Farmington, Connecticut-based United Technologies will pay $140 per share for Rockwell Collins, split between $93.33 per in cash and $46.67 in stock, according to the companies. The price represents a 17.6 percent premium to Rockwell's $119 share price before news of the talks emerged on August 4.
The acquisition price implies a total transaction value of $30 billion, including Rockwell Collins' debt, and a total equity value of $23 billion. United Tech said it plans to fund the cash portion through debt issuances and cash on hand.
Under the deal, the companies said that Rockwell Collins and UTC's aerospace systems segment will be combined to create a new business unit named Collins Aerospace Systems. "This acquisition adds tremendous capabilities to our aerospace businesses and strengthens our complementary offerings of technologically advanced aerospace systems," UTC's chairman and chief executive officer, Greg Hayes, said in the statement. "Together, Rockwell Collins and UTC Aerospace Systems will enhance customer value in a rapidly evolving aerospace industry by making aircraft more intelligent and more connected," he said.
SUPPLIERS VS PLANEMAKERS
The creation of a new giant in the top echelon of aircraft parts makers comes as planemakers Boeing Co and Airbus SE are trying to capture more of the profits earned by their suppliers. Both are pushing suppliers to lower prices and are moving into the high-margin aftermarket arena for parts and services that suppliers now enjoy.
In a move seen as a threat to Rockwell, Boeing said in July that it would build up its own avionics business. Last week, Airbus urged supplier UTC to stay focused on fixing industrial problems that have delayed new aircraft deliveries. If plane makers "are going to take more of the aftermarket or demand more of the aftermarket, we're going to have to think about how we price our products," Hayes told analysts in July.
By making more of the components needed on each aircraft, analysts say, United Technologies likely will gain some leverage to resist such pressures. The deal also follows a wave of consolidation among smaller aerospace manufacturers in recent years that was caused in part by the need to invest in new technologies such as metal 3-D printing and connected factories to stay competitive. A combined United Technologies and Rockwell Collins could similarly invest, and their broad portfolios have little overlap.

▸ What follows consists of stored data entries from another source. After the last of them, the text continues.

CaHf12PbGe4C6 (P-6, hexagonal) / r2SCAN / mass per unit volume: 11.40 g/cm³ / formation energy with respect to competing phases: 165 meV per atom / E_coh per atom: 6.70 eV/atom / density of states at the Fermi level: 0.36 per eV per atom
Cs2Hg3C22 (P2/m, monoclinic) / r2SCAN / mass per unit volume: 4.91 g/cm³ / formation energy with respect to competing phases: 26 meV per atom / E_coh per atom: 6.35 eV/atom / density of states at the Fermi level: 0.19 per eV per atom
Y3Ni2RhSb3 (I-4m2) / r2SCAN / mass per unit volume: 7.19 g/cm³ / formation energy with respect to competing phases: 28 meV per atom / E_coh per atom: 4.86 eV/atom / density of states at the Fermi level: 0.49 per eV per atom
HfGeTe (P4/nmm, tetragonal) / r2SCAN+rVV10 / mass per unit volume: 9.91 g/cm³ / formation energy with respect to competing phases: 16 meV per atom / E_coh per atom: 5.19 eV/atom / density of states at the Fermi level: 0.12 per eV per atom [expt.: density = 9.88 g/cm³ (tetragonal, X-ray density)]
HfTi2O6 (P321) / r2SCAN+rVV10 / mass per unit volume: 6.30 g/cm³ / formation energy with respect to competing phases: 20 meV per atom / E_coh per atom: 7.26 eV/atom
MnAl2B (Pmmn, orthorhombic) / r2SCAN / mass per unit volume: 4.14 g/cm³ / formation energy with respect to competing phases: 44 meV per atom / E_coh per atom: 4.36 eV/atom / density of states at the Fermi level: 0.36 per eV per atom
ZrSb2 (Pnma) / r2SCAN / mass per unit volume: 7.62 g/cm³ / formation energy with respect to competing phases: 8 meV per atom / density of states at the Fermi level: 0.18 per eV per atom
SmTc2Si2 (I4/mmm, tetragonal) / r2SCAN / mass per unit volume: 7.65 g/cm³ / formation energy with respect to competing phases: 33 meV per atom / density of states at the Fermi level: 0.87 per eV per atom
Nd2HfBO2N3 (Pnma) / r2SCAN / mass per unit volume: 7.98 g/cm³ / formation energy with respect to competing phases: 238 meV per atom
ordered Zr0.8Ti0.2C (R-3m, rhombohedral) / r2SCAN / mass per unit volume: 6.28 g/cm³ / formation energy with respect to competing phases: 39 meV per atom / E_coh per atom: 7.51 eV/atom / density of states at the Fermi level: 0.13 per eV per atom
milotaite (PdSbSe) / r2SCAN / mass per unit volume: 7.82 g/cm³ / formation energy with respect to competing phases: -71 meV per atom / E_coh per atom: 3.50 eV/atom / density of states at the Fermi level: 0.42 per eV per atom [expt.: density = 8.09 g/cm³ (milotaite, calculated from X-ray cell)]
LaGe (Cmcm, orthorhombic) / r2SCAN / mass per unit volume: 6.50 g/cm³ / formation energy with respect to competing phases: 11 meV per atom / E_coh per atom: 4.84 eV/atom / density of states at the Fermi level: 0.55 per eV per atom
Sr3Zn2Ga2As2O5 (I4/mmm, tetragonal) / r2SCAN / mass per unit volume: 5.87 g/cm³ / E_coh per atom: 4.34 eV/atom / density of states at the Fermi level: 0.007 per eV per atom
Cd3(CO3)(SeO3)(OH)2 (Pnma, orthorhombic) / r2SCAN / mass per unit volume: 5.19 g/cm³ / formation energy with respect to competing phases: -3 meV per atom / E_coh per atom: 3.98 eV/atom
GdTeBr (Pnma, orthorhombic) / r2SCAN+rVV10 / mass per unit volume: 6.27 g/cm³ / formation energy with respect to competing phases: 37 meV per atom / E_coh per atom: 4.58 eV/atom
InZr4N4 (I4/mmm, tetragonal) / r2SCAN / mass per unit volume: 6.89 g/cm³ / formation energy with respect to competing phases: 175 meV per atom / E_coh per atom: 6.49 eV/atom / density of states at the Fermi level: 0.37 per eV per atom
α-PbO2-type SnO2 / r2SCAN+rVV10 / mass per unit volume: 7.08 g/cm³ / formation energy with respect to competing phases: 14 meV per atom / E_coh per atom: 4.99 eV/atom [expt.: SnO2 (P42/mnm): cohesive energy = 330 kcal/mol (atomization energy per formula unit); SnO2 (cassiterite, P42/mnm): density = 6.95 g/cm³ (single crystal)]
Y4Cd3F18 (I-43m) / r2SCAN / mass per unit volume: 5.63 g/cm³ / E_coh per atom: 5.13 eV/atom
KCu5S3 (C2/c, monoclinic) / r2SCAN / mass per unit volume: 4.70 g/cm³ / E_coh per atom: 3.67 eV/atom / density of states at the Fermi level: 0.064 per eV per atom
Ba3(BO3)2 (R-3c, rhombohedral) / r2SCAN / mass per unit volume: 4.97 g/cm³ / formation energy with respect to competing phases: 7 meV per atom / E_coh per atom: 6.25 eV/atom
Rh4HgZnTe2 (P4mm, tetragonal) / r2SCAN / mass per unit volume: 9.45 g/cm³ / formation energy with respect to competing phases: 81 meV per atom / E_coh per atom: 3.77 eV/atom / density of states at the Fermi level: 0.23 per eV per atom
BaSrIr (R-3m, rhombohedral) / vdW-DF-cx / mass per unit volume: 7.33 g/cm³ / formation energy with respect to competing phases: 80 meV per atom / density of states at the Fermi level: 0.83 per eV per atom
MoCoP (P-62m, hexagonal) / r2SCAN / mass per unit volume: 8.60 g/cm³ / formation energy with respect to competing phases: 7 meV per atom / E_coh per atom: 5.13 eV/atom / density of states at the Fermi level: 0.51 per eV per atom
CaCu2(BO3)2 (I-42m) / r2SCAN / mass per unit volume: 3.78 g/cm³ / formation energy with respect to competing phases: 61 meV per atom / E_coh per atom: 5.66 eV/atom
AgMg26Se26At (Cm) / HSEsol / mass per unit volume: 3.52 g/cm³ / formation energy with respect to competing phases: 53 meV per atom
ScTaN2 (P6_3/mmc, hexagonal) / r2SCAN / mass per unit volume: 9.84 g/cm³ / formation energy with respect to competing phases: -77 meV per atom / E_coh per atom: 7.23 eV/atom / density of states at the Fermi level: 0.01 per eV per atom
pyrite-type PtSb2 (Pa-3, cubic) / r2SCAN+rVV10 / mass per unit volume: 10.72 g/cm³ / formation energy with respect to competing phases: -199 meV per atom / E_coh per atom: 4.43 eV/atom [expt.: density = 10.97 g/cm³ (geversite, X-ray density)]
Nb2GaSi3 (C2, monoclinic) / r2SCAN / mass per unit volume: 6.27 g/cm³ / formation energy with respect to competing phases: 41 meV per atom / E_coh per atom: 5.41 eV/atom / density of states at the Fermi level: 0.24 per eV per atom
Ba12Cu10Zr11O39 (P-42m, tetragonal) / r2SCAN / mass per unit volume: 5.95 g/cm³ / formation energy with respect to competing phases: 35 meV per atom / E_coh per atom: 6.19 eV/atom / density of states at the Fermi level: 0.04 per eV per atom
MgAl2As2 (P6_3/mmc, hexagonal) / r2SCAN / mass per unit volume: 3.55 g/cm³ / density of states at the Fermi level: 0.028 per eV per atom
ScB3C3 (Pmm2, orthorhombic) / r2SCAN / mass per unit volume: 2.78 g/cm³ / E_coh per atom: 6.74 eV/atom / density of states at the Fermi level: 0.147 per eV per atom
Lu15AgBi16O48 (P1, triclinic) / r2SCAN / mass per unit volume: 9.24 g/cm³ / formation energy with respect to competing phases: 53 meV per atom / E_coh per atom: 5.41 eV/atom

United Technologies makes Pratt & Whitney jet engines used by Airbus, Bombardier Inc, Embraer SA and other plane makers. It supplies engines for Lockheed Martin Corp's F-35 Joint Strike Fighter. It also supplies such key components as landing gear, air conditioning systems and engine covers to a wide range of jetliners.
Rockwell Collins is a major avionics supplier to Boeing and Airbus and other plane makers. In April it added passenger seating, cabin interiors, lavatories and galleys through its $6.4 billion acquisition of B/E Aerospace. The two companies have spent a month trying to reach an agreement, and their combined sales would be more than $62 billion, compared with about $95 billion for Boeing.
United Technologies expects to close the purchase in the third quarter of 2018. The company, with a $94.2 billion market value, also owns Otis Elevator and air conditioner maker Carrier. Rockwell Collins has a market value of $21.2 billion. The deal, which includes $7 billion in Rockwell's debt, is expected to save more than $500 million by the fourth year after its completion, the companies said.
Morgan Stanley & Co LLC was the financial adviser to United Tech, and Wachtell, Lipton, Rosen & Katz was its legal adviser. J.P. Morgan Securities LLC and Citigroup Global Markets Inc were Rockwell's financial advisers, while Skadden, Arps, Slate, Meagher & Flom was its legal adviser.